Innovations, Innovators & Culture
The Jazz Age was a period in the 1920s, ending with the Great Depression, in which jazz music and dance styles became popular, mainly in the United States, but also in Britain, France and elsewhere. Jazz originated in New Orleans as a fusion of African and European music and played a significant part in wider cultural changes in this period, and its influence on pop culture continued long afterwards. The Jazz Age is often referred to in conjunction with the Roaring Twenties.
Marcus Garvey (1887-1940) was the most popular black nationalist leader of the early twentieth century, and the founder of the United Negro Improvement Association (UNIA). A Jamaican immigrant, Garvey rose to prominence as a soapbox orator in Harlem, New York. By the 1920s, the charismatic Garvey's UNIA claimed more than 4 million members, and crowds of more than 25,000 people packed into Madison Square Garden to hear Garvey speak of racial redemption and repatriation to Africa. Garvey's militancy and popularity spooked the U.S. government, which eventually imprisoned and deported Garvey on dubious charges of mail fraud.

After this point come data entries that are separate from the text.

First-principles data

TM gives tetragonal IrFeLaSi2 (space group I-4m2, #119) a formation energy from the elements of -0.88 eV atom⁻¹.
MACE-MPA-0 (machine-learned potential) gives Sr2YAuO6 (space group Fm-3m) a formation energy from the elements of -2.15 eV atom⁻¹.
r²SCAN gives La2Sc2AlN5 (space group R3m) a formation energy from the elements of -1.47 eV atom⁻¹.
RPA@r²SCAN gives cubic RbPN2 (space group Fd-3m, #227) a formation energy from the elements of -0.52 eV atom⁻¹.
r²SCAN+D3(BJ) gives orthorhombic ordered Hf3Te1.5Se0.5 (space group Amm2, #38) a formation energy from the elements of -0.80 eV atom⁻¹.
PBEsol predicts that Cd2Be2S3Se (space group R3m) has a formation energy from the elements of -0.69 eV atom⁻¹.
r²SCAN+SOC gives monoclinic Na2Te5 (space group C2/m, #12) (remark: doubtful: it includes the strain energy of another functional's geometry) a formation energy from the elements of -0.46 eV atom⁻¹.
SevenNet-0 (machine-learned potential) predicts that Na2LiO9 (space group Imm2) (remark: doubtful: it relaxed to a cell whose proportions differ from the given one's by over 8%) has a formation energy from the elements of -0.64 eV atom⁻¹.
PBEsol+D3 gives tetragonal BiCa4Te2Br (space group I4/mmm, #139) a formation energy from the elements of -1.64 eV atom⁻¹.
LAK predicts that monoclinic NiPt2Co (space group P2/m, #10) (remark: doubtful: it includes the strain energy of another functional's geometry) has a formation energy from the elements of -0.18 eV atom⁻¹.
PBEsol gives InGaAlBAs3N (space group P1) a formation energy from the elements of -0.16 eV atom⁻¹.
MACE-MPA-0 (machine-learned potential) gives rhombohedral ordered PbSi0.25Ge0.75 (space group R3m, #160) a formation energy from the elements of 0.28 eV atom⁻¹.
RPA@PBEsol predicts that tetragonal AgCo2Sc (space group P4/mmm, #123) (remark: doubtful: it includes the strain energy of another functional's geometry) has a formation energy from the elements of 0.04 eV atom⁻¹.
r²SCAN gives rhombohedral InYMgSiO6 (space group R3, #146) a formation energy from the elements of -2.86 eV atom⁻¹.
r²SCAN predicts that cubic MoWNbTa (space group F-43m, #216) has a formation energy from the elements of -0.11 eV atom⁻¹.
HSE06 gives monoclinic ScPO4 (space group P21/c, #14) (remark: doubtful: it includes the strain energy of another functional's geometry) a formation energy from the elements of -2.62 eV atom⁻¹.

The 1920s earned their moniker—the "Roaring Twenties"—through the decade's real and sustained prosperity, dizzying technological advancements, and lively culture. The decade marked the flourishing of the modern mass-production, mass-consumption economy, which delivered fantastic profits to investors while also raising the living standard of the urban middle- and working-class. For the large minority of Americans who made their livelihoods in agriculture, however, the decade roared only with the agony of prolonged depression.